### [WHAT TO PRODUCE]
Could you restate word for word every line from the one containing "Within r²SCAN, rhombohedral" to the end of the records, and nothing else?

***** INFORMATION SHOWN *****

DFT results

Within r²SCAN, orthorhombic CuLaBaS<sub>2</sub>Se (Cmcm) is found to have a mean atomic volume of 26.8 A^3/atom.
YNiHgGe2 (I-4m2) was studied in GGA-PBEsol, where its mean atomic volume equals 18.2 A^3/atom.
Ge2C (I-4m2) was studied in SevenNet-0 (machine-learned potential) (remark: doubtful: it relaxed to a cell whose proportions differ from the given one's by over 8%), where its mean atomic volume equals 15.1 A^3/atom.
Within GGA-PBEsol, Sc2Ti2BiSb (I4mm) is found to have a mean atomic volume of 20.8 A^3/atom.
tetragonal Cu<sub>3</sub>Au<sub>2</sub> (I4/mmm) (under an applied pressure of 12 GPa) was studied in GGA-PBEsol, where its mean atomic volume equals 12.8 A^3/atom.
Within HSE, orthorhombic strontium metaborate (Cccm) is found to have a mean atomic volume of 10.8 A^3/atom. Experimentally, SrB2O4 (Pbcn) has a volume of 12.26 Å³/atom (293 K, diffraction).
Within r²SCAN, orthorhombic Zr<sub>2</sub>InScB<sub>4</sub> (Cmmm) is found to have a mean atomic volume of 14.8 A^3/atom.
Sn4Ge3Si3 (Imm2) was studied in GGA-PBEsol, where its mean atomic volume equals 26.3 A^3/atom.
rhombohedral YAsO<sub>3</sub> (R3m) was studied in CAM-B3LYP, where its mean atomic volume equals 17.5 A^3/atom.
Within r2SCAN+D3(BJ), LaCu2Zn2 (I4/mmm) (+1% biaxial strain in the (110) plane) is found to have a mean atomic volume of 17.7 A^3/atom.
Within r²SCAN, rhombohedral Mo<sub>3</sub>N<sub>2</sub> (R-3c) is found to have a mean atomic volume of 11.3 A^3/atom.
Within HSE, orthorhombic AuSr<sub>2</sub> (Pnnm) is found to have a mean atomic volume of 42.6 A^3/atom.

*****

### [ANSWER TO THIS EXERCISE]
Within r²SCAN, rhombohedral Mo<sub>3</sub>N<sub>2</sub> (R-3c) is found to have a mean atomic volume of 11.3 A^3/atom.
Within HSE, orthorhombic AuSr<sub>2</sub> (Pnnm) is found to have a mean atomic volume of 42.6 A^3/atom.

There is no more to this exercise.